WORK INSTRUCTION: Looking at the data below, report how many lines contain "glass", with no other words.

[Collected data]

◇ ◇ ◇

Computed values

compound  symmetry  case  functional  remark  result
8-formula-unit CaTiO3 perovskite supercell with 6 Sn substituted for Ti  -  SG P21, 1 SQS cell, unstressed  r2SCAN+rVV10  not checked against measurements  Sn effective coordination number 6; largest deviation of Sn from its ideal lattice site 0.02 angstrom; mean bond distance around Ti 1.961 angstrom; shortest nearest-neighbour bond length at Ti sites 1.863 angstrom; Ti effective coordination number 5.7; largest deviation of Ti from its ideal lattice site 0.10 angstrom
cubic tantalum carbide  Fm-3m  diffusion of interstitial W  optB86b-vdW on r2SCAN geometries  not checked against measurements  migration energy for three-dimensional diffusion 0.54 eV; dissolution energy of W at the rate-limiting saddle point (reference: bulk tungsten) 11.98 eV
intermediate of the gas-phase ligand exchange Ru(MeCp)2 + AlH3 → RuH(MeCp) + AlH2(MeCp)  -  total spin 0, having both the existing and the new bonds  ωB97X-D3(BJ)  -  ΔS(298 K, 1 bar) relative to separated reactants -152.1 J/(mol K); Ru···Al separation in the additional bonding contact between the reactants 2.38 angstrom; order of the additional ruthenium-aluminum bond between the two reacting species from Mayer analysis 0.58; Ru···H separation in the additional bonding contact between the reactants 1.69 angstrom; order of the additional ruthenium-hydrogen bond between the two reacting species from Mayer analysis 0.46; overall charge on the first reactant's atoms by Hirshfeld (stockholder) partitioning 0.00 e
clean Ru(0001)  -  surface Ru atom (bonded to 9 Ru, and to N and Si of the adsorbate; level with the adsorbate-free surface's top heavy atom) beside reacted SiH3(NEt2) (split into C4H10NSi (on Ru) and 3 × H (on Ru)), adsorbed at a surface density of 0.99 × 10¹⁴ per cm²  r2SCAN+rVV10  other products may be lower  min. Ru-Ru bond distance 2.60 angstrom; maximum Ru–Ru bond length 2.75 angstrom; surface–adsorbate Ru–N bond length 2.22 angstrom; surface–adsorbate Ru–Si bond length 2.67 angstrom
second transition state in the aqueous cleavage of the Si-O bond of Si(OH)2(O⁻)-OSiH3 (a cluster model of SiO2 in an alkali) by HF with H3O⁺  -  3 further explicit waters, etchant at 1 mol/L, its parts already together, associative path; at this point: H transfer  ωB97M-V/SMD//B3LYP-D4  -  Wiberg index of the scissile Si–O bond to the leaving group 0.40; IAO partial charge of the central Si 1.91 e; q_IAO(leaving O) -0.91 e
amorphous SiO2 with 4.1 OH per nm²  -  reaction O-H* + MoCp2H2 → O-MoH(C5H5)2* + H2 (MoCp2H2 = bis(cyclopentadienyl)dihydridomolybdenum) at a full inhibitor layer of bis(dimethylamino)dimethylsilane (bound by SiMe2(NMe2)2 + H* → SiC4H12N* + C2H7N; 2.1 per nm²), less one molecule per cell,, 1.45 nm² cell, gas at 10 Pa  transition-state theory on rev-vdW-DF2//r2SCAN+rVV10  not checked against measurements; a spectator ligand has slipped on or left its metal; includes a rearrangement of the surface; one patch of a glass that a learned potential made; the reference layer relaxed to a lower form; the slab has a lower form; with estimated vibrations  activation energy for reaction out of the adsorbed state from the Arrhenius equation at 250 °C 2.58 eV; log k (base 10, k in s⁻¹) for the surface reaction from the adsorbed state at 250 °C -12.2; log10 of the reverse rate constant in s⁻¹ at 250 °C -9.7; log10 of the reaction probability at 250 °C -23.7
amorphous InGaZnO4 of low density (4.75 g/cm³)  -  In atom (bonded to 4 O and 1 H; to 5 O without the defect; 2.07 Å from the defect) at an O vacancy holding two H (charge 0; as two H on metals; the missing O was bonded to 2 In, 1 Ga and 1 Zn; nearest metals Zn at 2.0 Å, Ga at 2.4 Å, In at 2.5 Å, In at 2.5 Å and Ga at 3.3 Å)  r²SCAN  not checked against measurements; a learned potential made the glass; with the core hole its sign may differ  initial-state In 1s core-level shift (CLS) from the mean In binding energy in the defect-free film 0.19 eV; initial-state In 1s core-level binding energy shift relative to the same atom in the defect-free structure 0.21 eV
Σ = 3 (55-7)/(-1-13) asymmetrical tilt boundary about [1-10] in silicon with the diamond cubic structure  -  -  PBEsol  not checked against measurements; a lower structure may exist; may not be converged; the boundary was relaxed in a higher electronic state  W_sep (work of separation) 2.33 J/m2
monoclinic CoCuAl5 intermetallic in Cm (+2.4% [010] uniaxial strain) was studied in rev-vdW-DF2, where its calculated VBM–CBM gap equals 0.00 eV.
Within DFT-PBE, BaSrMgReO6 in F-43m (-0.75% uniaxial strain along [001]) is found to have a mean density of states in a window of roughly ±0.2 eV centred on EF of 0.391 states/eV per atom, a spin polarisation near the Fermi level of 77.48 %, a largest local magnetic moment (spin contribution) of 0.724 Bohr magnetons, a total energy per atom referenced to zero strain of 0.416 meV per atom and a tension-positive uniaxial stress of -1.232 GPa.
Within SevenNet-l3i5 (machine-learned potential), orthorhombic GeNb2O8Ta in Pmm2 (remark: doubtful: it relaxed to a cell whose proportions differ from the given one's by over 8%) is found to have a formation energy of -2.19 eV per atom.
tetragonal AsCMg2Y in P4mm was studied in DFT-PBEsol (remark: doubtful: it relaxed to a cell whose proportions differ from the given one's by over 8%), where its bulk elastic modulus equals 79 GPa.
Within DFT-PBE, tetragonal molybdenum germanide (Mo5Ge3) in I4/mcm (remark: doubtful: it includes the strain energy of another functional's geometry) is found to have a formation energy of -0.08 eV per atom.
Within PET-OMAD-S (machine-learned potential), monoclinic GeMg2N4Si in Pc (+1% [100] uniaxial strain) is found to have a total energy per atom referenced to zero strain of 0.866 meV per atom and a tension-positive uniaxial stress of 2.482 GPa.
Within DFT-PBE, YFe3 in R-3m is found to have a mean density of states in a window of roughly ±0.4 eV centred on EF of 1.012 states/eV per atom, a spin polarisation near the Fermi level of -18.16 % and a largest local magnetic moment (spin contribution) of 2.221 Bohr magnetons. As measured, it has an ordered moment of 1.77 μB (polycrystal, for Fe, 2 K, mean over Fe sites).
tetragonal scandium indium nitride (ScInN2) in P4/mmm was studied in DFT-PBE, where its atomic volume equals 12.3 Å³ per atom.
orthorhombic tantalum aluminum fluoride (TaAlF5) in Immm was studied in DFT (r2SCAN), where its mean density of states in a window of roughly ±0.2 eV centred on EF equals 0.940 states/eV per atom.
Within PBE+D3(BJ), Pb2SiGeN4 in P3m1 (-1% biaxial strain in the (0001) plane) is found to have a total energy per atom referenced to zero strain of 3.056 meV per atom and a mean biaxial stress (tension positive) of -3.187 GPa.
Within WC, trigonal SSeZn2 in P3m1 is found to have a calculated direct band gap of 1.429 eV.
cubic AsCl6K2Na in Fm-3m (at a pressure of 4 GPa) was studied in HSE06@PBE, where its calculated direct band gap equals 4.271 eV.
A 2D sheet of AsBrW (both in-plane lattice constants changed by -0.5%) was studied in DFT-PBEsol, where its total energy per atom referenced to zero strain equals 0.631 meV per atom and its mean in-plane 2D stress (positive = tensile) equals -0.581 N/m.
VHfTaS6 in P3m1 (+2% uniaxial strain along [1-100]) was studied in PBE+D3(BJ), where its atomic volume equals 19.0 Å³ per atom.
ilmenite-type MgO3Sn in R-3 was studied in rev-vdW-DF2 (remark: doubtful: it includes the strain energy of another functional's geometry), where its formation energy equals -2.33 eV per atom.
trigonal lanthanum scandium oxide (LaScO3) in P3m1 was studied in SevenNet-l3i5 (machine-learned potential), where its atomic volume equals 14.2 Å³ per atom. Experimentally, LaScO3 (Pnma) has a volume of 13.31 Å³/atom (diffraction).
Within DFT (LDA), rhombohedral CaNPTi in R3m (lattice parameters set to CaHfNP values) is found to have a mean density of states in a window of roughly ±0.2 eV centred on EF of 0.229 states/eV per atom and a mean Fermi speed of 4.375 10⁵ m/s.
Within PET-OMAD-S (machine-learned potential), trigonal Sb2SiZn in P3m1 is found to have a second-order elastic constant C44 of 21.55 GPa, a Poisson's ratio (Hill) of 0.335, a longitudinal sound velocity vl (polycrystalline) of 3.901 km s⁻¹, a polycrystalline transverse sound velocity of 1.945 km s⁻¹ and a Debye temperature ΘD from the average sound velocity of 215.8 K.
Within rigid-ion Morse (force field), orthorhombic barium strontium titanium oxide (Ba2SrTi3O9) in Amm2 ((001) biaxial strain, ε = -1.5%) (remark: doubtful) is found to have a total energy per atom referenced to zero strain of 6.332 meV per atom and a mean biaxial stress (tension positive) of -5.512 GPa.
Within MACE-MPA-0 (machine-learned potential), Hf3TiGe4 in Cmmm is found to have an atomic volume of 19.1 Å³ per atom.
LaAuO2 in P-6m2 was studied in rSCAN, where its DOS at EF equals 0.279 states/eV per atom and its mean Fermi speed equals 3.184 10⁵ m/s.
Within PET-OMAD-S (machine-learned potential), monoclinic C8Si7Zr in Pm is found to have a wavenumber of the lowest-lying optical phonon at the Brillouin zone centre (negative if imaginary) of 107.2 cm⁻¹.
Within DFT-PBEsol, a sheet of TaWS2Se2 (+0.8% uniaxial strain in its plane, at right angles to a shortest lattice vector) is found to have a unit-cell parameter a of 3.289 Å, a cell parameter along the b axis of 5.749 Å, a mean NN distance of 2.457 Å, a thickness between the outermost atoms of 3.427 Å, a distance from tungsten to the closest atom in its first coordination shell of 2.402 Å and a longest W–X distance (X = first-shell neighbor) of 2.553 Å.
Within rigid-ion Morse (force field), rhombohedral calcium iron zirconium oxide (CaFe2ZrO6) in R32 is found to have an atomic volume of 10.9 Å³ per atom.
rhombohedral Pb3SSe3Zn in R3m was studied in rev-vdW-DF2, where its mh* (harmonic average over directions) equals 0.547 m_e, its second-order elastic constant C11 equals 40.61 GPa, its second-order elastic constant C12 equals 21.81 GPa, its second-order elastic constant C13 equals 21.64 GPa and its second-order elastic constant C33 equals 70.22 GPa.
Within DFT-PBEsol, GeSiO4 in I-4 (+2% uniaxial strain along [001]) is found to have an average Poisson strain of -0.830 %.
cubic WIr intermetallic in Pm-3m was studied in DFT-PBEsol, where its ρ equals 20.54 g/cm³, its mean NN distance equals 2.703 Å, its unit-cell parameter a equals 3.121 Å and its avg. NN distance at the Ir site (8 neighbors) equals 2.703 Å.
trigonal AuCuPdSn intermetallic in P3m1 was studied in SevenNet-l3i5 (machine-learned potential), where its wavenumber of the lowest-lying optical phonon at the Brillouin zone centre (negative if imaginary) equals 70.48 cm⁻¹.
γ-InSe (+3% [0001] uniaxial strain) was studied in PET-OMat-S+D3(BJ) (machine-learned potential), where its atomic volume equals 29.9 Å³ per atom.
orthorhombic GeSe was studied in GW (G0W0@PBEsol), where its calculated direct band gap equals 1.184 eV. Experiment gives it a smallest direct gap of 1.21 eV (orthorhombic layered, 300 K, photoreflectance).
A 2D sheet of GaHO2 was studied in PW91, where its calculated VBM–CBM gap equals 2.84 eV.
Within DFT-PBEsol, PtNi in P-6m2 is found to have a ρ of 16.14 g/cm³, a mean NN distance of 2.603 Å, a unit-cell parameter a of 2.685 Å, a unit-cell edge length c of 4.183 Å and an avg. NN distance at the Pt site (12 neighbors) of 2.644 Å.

◇ ◇ ◇

OUTPUT OF THE TASK: 2